# [WHAT TO DO]
Search the material for lines containing the word "dimensions", and copy each one.

# [MATERIAL TO PROCESS]
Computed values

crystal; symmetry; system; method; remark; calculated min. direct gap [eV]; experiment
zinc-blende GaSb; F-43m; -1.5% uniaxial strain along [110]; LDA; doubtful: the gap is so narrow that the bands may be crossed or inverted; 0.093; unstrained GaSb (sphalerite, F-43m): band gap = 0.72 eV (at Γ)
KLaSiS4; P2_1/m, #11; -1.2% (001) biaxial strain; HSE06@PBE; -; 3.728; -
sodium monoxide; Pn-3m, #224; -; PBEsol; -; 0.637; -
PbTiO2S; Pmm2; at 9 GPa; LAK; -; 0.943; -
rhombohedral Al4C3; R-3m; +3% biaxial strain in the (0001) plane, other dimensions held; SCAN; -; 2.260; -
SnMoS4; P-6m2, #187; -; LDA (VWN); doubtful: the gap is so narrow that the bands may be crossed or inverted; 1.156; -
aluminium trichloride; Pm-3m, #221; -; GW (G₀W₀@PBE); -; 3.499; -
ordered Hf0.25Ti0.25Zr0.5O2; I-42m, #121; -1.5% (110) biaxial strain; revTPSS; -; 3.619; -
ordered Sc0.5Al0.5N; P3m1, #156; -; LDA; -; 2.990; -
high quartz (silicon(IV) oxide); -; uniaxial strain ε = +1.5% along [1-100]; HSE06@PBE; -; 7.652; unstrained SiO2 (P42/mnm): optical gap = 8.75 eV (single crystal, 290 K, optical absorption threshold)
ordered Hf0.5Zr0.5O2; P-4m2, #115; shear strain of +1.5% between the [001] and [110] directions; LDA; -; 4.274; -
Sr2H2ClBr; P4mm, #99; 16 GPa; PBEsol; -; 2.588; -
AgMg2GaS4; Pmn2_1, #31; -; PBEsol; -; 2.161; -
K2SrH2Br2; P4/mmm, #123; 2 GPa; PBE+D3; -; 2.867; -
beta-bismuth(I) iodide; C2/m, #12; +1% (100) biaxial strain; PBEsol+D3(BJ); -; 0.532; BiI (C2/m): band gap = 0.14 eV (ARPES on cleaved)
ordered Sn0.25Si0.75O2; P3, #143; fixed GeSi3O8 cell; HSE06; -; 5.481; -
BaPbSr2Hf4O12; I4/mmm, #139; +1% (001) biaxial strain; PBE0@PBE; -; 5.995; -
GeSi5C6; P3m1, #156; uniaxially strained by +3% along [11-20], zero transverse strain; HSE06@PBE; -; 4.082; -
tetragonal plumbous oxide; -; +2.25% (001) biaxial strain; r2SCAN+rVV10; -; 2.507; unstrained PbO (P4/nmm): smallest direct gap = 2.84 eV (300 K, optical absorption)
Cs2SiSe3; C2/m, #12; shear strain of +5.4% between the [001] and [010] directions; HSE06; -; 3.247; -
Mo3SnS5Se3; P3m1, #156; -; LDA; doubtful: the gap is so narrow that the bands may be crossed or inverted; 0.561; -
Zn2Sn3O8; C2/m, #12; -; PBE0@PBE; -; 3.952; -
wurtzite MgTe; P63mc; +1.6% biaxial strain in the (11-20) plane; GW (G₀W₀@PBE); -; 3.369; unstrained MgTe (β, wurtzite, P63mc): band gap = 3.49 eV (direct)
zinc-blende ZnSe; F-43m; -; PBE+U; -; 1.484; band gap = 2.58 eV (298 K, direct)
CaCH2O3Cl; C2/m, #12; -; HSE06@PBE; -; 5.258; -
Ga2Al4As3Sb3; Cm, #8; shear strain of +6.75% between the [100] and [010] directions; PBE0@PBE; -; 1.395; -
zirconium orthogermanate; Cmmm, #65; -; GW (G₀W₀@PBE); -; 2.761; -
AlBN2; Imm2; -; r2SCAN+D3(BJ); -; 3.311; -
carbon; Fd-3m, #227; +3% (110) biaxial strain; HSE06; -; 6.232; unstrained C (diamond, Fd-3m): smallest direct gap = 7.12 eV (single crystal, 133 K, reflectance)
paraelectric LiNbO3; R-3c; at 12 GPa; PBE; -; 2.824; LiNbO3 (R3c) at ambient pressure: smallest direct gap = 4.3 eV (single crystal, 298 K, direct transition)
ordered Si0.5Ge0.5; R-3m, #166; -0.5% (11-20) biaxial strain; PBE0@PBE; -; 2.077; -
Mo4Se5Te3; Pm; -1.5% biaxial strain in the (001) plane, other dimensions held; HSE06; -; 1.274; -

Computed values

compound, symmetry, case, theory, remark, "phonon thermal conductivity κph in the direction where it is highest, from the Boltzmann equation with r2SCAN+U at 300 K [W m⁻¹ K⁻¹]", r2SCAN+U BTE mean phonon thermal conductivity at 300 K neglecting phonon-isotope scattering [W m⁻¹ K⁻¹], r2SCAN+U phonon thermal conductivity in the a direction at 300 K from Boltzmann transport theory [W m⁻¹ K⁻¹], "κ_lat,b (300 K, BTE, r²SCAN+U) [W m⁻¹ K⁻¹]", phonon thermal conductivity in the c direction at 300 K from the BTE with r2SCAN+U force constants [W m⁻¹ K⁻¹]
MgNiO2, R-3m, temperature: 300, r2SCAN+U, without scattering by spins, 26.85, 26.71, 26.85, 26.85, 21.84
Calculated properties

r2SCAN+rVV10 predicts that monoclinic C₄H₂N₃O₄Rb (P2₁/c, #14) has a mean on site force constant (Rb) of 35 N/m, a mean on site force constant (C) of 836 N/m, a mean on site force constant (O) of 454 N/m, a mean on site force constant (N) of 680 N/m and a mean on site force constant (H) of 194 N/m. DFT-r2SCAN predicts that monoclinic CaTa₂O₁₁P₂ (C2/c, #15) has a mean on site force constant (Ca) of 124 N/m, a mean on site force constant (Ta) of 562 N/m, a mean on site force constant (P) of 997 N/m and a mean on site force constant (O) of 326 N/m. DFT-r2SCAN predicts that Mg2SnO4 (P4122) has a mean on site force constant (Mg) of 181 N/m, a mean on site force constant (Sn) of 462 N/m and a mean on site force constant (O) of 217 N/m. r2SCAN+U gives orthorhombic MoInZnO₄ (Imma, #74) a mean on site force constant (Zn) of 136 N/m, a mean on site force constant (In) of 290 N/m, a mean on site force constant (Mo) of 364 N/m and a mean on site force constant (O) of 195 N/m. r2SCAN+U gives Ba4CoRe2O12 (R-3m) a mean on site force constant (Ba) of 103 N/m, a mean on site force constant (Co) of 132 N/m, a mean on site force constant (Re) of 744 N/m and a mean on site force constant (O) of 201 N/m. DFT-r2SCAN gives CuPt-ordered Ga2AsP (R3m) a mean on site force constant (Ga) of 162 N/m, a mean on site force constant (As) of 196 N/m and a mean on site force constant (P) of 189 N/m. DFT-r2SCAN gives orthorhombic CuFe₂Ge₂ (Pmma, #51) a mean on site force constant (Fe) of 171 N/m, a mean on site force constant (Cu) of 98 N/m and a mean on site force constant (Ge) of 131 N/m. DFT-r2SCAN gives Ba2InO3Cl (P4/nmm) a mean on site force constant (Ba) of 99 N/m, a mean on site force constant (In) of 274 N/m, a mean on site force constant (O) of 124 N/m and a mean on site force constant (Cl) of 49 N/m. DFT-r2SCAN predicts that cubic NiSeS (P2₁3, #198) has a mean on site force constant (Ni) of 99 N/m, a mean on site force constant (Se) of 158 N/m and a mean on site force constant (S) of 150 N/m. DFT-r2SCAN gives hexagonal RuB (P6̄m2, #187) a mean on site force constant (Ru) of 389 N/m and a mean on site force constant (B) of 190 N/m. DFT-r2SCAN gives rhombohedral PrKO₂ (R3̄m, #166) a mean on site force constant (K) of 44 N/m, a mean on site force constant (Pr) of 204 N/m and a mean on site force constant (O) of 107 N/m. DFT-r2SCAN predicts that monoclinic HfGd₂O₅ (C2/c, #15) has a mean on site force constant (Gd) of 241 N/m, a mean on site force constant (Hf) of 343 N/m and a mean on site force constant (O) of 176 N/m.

# [RESPONSE TO THE TASK]
rhombohedral Al4C3; R-3m; +3% biaxial strain in the (0001) plane, other dimensions held; SCAN; -; 2.260; -
Mo4Se5Te3; Pm; -1.5% biaxial strain in the (001) plane, other dimensions held; HSE06; -; 1.274; -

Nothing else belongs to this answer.